Sunwing Passengers Arrive Home in Saskatchewan After Delays, Others Find Their Own Way Back

Sunwing Passengers Arrive Home in Saskatchewan After Delays, Others Find Their Own Way Back
A Sunwing Boeing 737-800 passenger plane prepares to land at Pearson International Airport in Toronto on Aug. 2, 2017. (Christopher Katsarov/The Canadian Press)
Andrew Chen
1/3/2023
Updated:
1/3/2023
0:00

Some passengers travelling with Sunwing Airlines have finally made it home after repeated flight cancellations and delays, while other customers who were stranded found their own way back home.

The Toronto-based travel company has been struggling to bring hundreds of passengers home from destinations including Mexico after severe winter storms disrupted its operations over the Christmas holidays. Sunwing announced on Dec. 29, 2022, that it was cancelling the flights in airports in Saskatoon and Regina, Saskatchewan, due to “extenuating circumstances.” The cancellations went into immediate effect and applied to travel from both airports up until Feb. 3, 2023.
The company said in a Jan. 3 statement that its employees have been working around the clock to bring customers home, while providing hotel rooms, food and beverages, and airport transfers for other customers whose flights were delayed.

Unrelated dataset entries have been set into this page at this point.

First-principles data

Calculations on CaPt6B2 [P6/mmm] (under 4.5 GPa pressure) with rMS-RPBEl yield a density of states N(E) averaged over approximately EF ± 0.2 eV of 0.292 states/eV per atom. With PBEsol, we obtain for Pt7Cu [Fm-3m] (under 2.5 GPa pressure) a density of states N(E) averaged over approximately EF ± 0.2 eV of 1.160 states/eV per atom. With MACE-MPA-0+D3(BJ) (machine-learned potential), we obtain for H6SeSBr2 [R3m] (+0.5% biaxial strain parallel to (0001)) a mean atomic volume of 17.1 Å³/atom. With r2SCAN, we obtain for RuAl2 [Cmcm] an isotropic aggregate VS of 4.024 km/s and a Debye characteristic temperature from elastic data of 556.1 K. Experimentally, RuAl2 (orthorhombic TiSi2 type, Fddd) has a Debye temperature of 520 K (ceramic, from elastic constants, ultrasonic pulse echo). With HSE06, we obtain for Ag7In [Fmmm] a B0 of 87 GPa. With MACE-MPA-0 (machine-learned potential), we obtain for PbGeSi4N8 [Pm] (remark: without LO-TO splitting) a maximum zone-center phonon frequency (no LO-TO splitting) of 911 cm⁻¹. With LDA, we obtain for Mn3Fe2Pt [P3m1] (remark: not the ground state; doubtful: it includes the strain energy of another functional's geometry) a formation energy per atom of 0.63 eV/atom. Calculations on CoPt2Ni8 [C2/m] with HSE06 yield a calculated band gap of 0.00 eV. Calculations on Cs2KGaF6 [Fm-3m] (+3% uniaxial strain along [001]) with HSE06 yield a mean atomic volume of 18.9 Å³/atom. Calculations on Al4Zr2C5 [R-3m] (+1.5% uniaxial strain along [1-100]) with r2SCAN yield a density of states N(E) averaged over approximately EF ± 0.4 eV of 0.151 states/eV per atom, an energy relative to the unstrained structure of 2.841 meV/atom and a uniaxial stress (+ tensile, − compressive) of 5.095 GPa. Calculations on K3NaAu2Sb2 [Pm] with PBEsol yield a B0 of 21 GPa. With PBEsol, we obtain for Ni2PdAuSn2 [P4/nmm] (remark: without LO-TO splitting) a maximum zone-center phonon frequency (no LO-TO splitting) of 227 cm⁻¹.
Calculated properties

Task: estimate the r²SCAN+D4 result for LuGeSe3 (space group P21/c, no. 14).
Answer: bulk elastic modulus 50 GPa

Task: estimate the r2SCAN result for Sr3(BO3)P (space group P63/mmc, no. 194).
Answer: bulk elastic modulus 61 GPa

Q: What does r2SCAN give for Hf16AgC12S8 (space group P-3m1)?
A: The bulk elastic modulus is 96 GPa.

Q: What does r2SCAN give for Hf5Ge4 (space group P41212, no. 92)?
A: The bulk elastic modulus is 141 GPa.

Q: What does r²SCAN+U give for Ca3MoO6 (space group Ia-3, no. 206)?
A: The bulk elastic modulus is 120 GPa.

Task: estimate the r2SCAN result for sodium disilicate (space group P2/c, no. 13).
Answer: bulk elastic modulus 55 GPa

Q: What does r2SCAN give for GaTa3Se6 (space group P6322, no. 182)?
A: The bulk elastic modulus is 36 GPa.

Task: estimate the r2SCAN result for SnTa3O6 (space group P63, no. 173).
Answer: bulk elastic modulus 90 GPa

Task: estimate the r2SCAN result for BiGeSbO6 (space group P312, no. 149).
Answer: bulk elastic modulus 159 GPa

Task: estimate the r2SCAN result for Sc4InSe6 (space group Cmcm).
Answer: bulk elastic modulus 52 GPa

Q: What does r²SCAN+U give for CaCdFeGaO5 (space group P212121, no. 19)?
A: The bulk elastic modulus is 145 GPa.

Experimentally, LaCuO2 (delafossite, rhombohedral, R-3m) has a bulk modulus of 154 GPa (powder, high-pressure XRD).
Q: What does r2SCAN give for LaCuO2 (space group P63/mmc, no. 194)?
A: The bulk elastic modulus is 108 GPa.

Task: estimate the r2SCAN result for La2Ac2AlN3 (space group I4mm, no. 107).
Answer: bulk elastic modulus 81 GPa

Q: What does r²SCAN+rVV10 give for CsHf2Ti4GaSi9Te2 (space group Pmm2, no. 25)?
A: The bulk elastic modulus is 98 GPa.

Task: estimate the PBEsol result for Zr2Pt7Au (space group Amm2, no. 38).
Answer: bulk elastic modulus 242 GPa

Q: What does r2SCAN give for Cs4Li4Cu2Ga2Se5S3 (space group P1, no. 1)?
A: The bulk elastic modulus is 28 GPa.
Simulation summary

wurtzite GaN (P63mc, no. 186), As(N)-V(N) pair, charge +1, atom: Ga with 2 N at 1.96 Å, 1 As at 2.28 Å and 1 Ga at 2.69 Å, 1.7 Å from the defect by PBEsol ΔSCF on r²SCAN geometries (remark: such values missed their lab check, which had only other elements) => Ga 2p core-level shift relative to the perfect crystal 0.34 eV
hcp Ru(10-10) with an ordered adlayer of one H atom per primitive surface cell, cut with its top layer 0.78 Å above the next, primitive surface cell by r²SCAN + Boltzmann transport (remark: this method missed its lab check; the layer's order was imposed; the layer has no moiré or disorder to scatter from) => complement of the specularity parameter, 1 - p (0 for specular scattering) 0.356, surface-scattering contribution to the resistivity–thickness product per surface, thick-film limit, averaged over current directions 2.41 μΩ cm nm, (ρ − ρ_bulk)·d per surface of a thick film, current parallel to [1-210] 2.68 μΩ cm nm, (ρ − ρ_bulk)·d per surface of a thick film, current parallel to [0001] 2.14 μΩ cm nm
single F atom inserted into amorphous Mo2C, in one cell, at the most stable site, with nearby atoms Mo 2.11, Mo 2.12, Mo 2.19, Mo 2.26 Å away by r2SCAN (remark: a learned potential made the glass) => F vib. freq. (lowest of 3, fixed host) 267 cm⁻¹, F vibrational frequency (host atoms fixed, middle of three modes) 430 cm⁻¹, vibration frequency of the stiffest of the three fluorine modes in a static host 467 cm⁻¹
substrate-free ZrO2 film with a thickness of 6 cation layers, cut parallel to the (001) plane of the polar Pca21 crystal, polar axis c, 1×2 cell, with 2 × (OH⁻ added on the positive face and H⁺ added on the negative face), doped with 1 Ge for Zr per 53 Å² cell, dopants in the middle layers by r²SCAN on r²SCAN+rVV10 geometries (remark: not checked against measurements; sensitive to the arrangement of H; its sign can depend on which middle layer the dopants took) => dopant-induced shift in the vacuum-level step ΔE_vac (P+ surface minus P− surface) 0.86 eV
beta-N4Si3, point defect Bi(Si), net spin 0 μB at charge -1 and 1 μB at charge -2 by DD-r²SCAN (remark: it has rearranged away from the named sites; such barriers missed their lab check, and real ones can be far lower) => classical electron capture barrier at charge -1 from the configuration coordinate diagram 0.06 eV, ΔE_b for e⁻ capture (Marcus), initial charge state -1 0.05 eV
(Al, V) co-doped rutile TiO2 with 1 Al and 1 V on Ti sites in 16 formula units, lowest arrangement found, stress-free, space group Cm by HSE06 on r²SCAN+rVV10 geometries (remark: not checked against measurements) => theoretical band gap 3.03 eV
the gas-phase reaction SiMe3(OPh) → SiMe3 + OPh by a collision-limit estimate on r²SCAN-D4//PBE0-D3(BJ) (remark: not checked against measurements) => log10(k∞,max/s⁻¹) at 200 °C -23.8, log10(k∞,max/s⁻¹) at 300 °C -16.2, log10(k∞,max/s⁻¹) at 400 °C -10.9
cubic Si (Fd-3m, no. 227), interstitial copper atom at a 30° Shockley partial dislocation, Burgers vector 1/6⟨112⟩, line along ⟨110⟩, glide plane (111), core structure: glide set, with its core atoms paired along the line, one defect per 15.4 Å of line by r2SCAN => d_min(Cu–X) in bulk, X = any neighboring atom, charge state +1 2.42 Å, Löwdin charge of Cu in the bulk, charge state +1 0.88 e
DFT results

reduced-density amorphous InGaZnO4 (ρ = 5.53 g cm⁻³), Ga atom (bonded to 4 O; 3.94 Å from the defect) at interstitial H (charge -1; as a hydroxyl; nearest metals Zn at 2.6 Å, In at 2.8 Å, Ga at 2.9 Å, Ga at 2.9 Å and In at 3.1 Å) by r2SCAN (remark: such values missed their lab check; a learned potential made the glass; it may ionize in a larger cell; metals trap two of the electrons, and in HSE06 such forms are almost never as stable as charge +1) → quadrupole coupling C_Q of ⁷¹Ga -10.6 MHz, field-gradient asymmetry η 0.65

* ordered Ta0.5Nb0.5P [Pm, no. 6]: PBEsol mean atomic volume 17.5 Å³ per atom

Calculated properties

Formula	Symmetry	Functional	Remark	Excess enthalpy over a mechanical mixture of Fm-3m LaPo and Fm-3m LaTe [meV/atom]
La$_4$PoTe$_3$	Pm-3m, No. 221	WC	doubtful: it includes the strain energy of another functional's geometry	6.001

“All scheduled recovery flights are complete & those still in destination are rescheduling previously missed return flights, or on longer vacations & are scheduled to return at a later date per their original departure date,” it said on Twitter, adding that “Any further scheduling changes are unrelated to the holiday disruptions.”

One group of travellers from Quebec made their way on a plane belonging to the NFL’s New England Patriots, after having their flights cancelled by Sunwing repeatedly.

Maryse Plourde, a resident of Quebec’s Saguenay-Lac-Saint-Jean region, told Global News that she was travelling as part of a group of 14 family members to the Dominican Republic. The shuttle bus that would take them to their original flight home on Dec. 27 never came to pick them up, and they were told the flight was cancelled after paying their way to the airport.

Sunwing brought the group back to the airport on Dec. 29, only to have the flight cancelled again after a 12-hour wait. The group was finally repatriated aboard the aircraft belonging to the NFL team on Dec. 30, reported Global News.

Meanwhile, some domestic passengers travelling with Sunwing had to find other means to return home.

Patrick Gobeil, a resident in Prince Albert, Saskatchewan, told The Canadian Press that he and nearly a dozen others he was travelling with had to drive home on New Year’s Eve after Sunwing left them stranded in Calgary, Alberta.

The group flew to Mazatlan, Mexico, on Dec. 9, 2022, and was scheduled to fly back to Saskatoon on Dec. 23, 2022. Gobeil said Sunwing kept delaying their return until Dec. 30, when they finally got a flight. But he said he didn’t know he wouldn’t be returned to Saskatoon until he noticed a Calgary tag had been attached to his luggage.

He said Sunwing staff on the plane had promised the group hotel and meal vouchers in Calgary and assured that they would get transport to Saskatchewan. However, Gobeil said they eventually booked their own rooms after waiting for hours in the city. When they returned to the airport the next day, Sunwing staff promised that a manager would come to assist them.

“All of a sudden, they left out the back and we were left there by ourselves,” Gobeil said.

On Jan. 3, Liberal MP Peter Schiefke, who is the chair of the House of Commons transport committee, said he is calling on Sunwing Airlines, along with Via Rail, to explain what caused the “unacceptable delays and cancellations’' over the holidays.
The Canadian Press contributed to this article.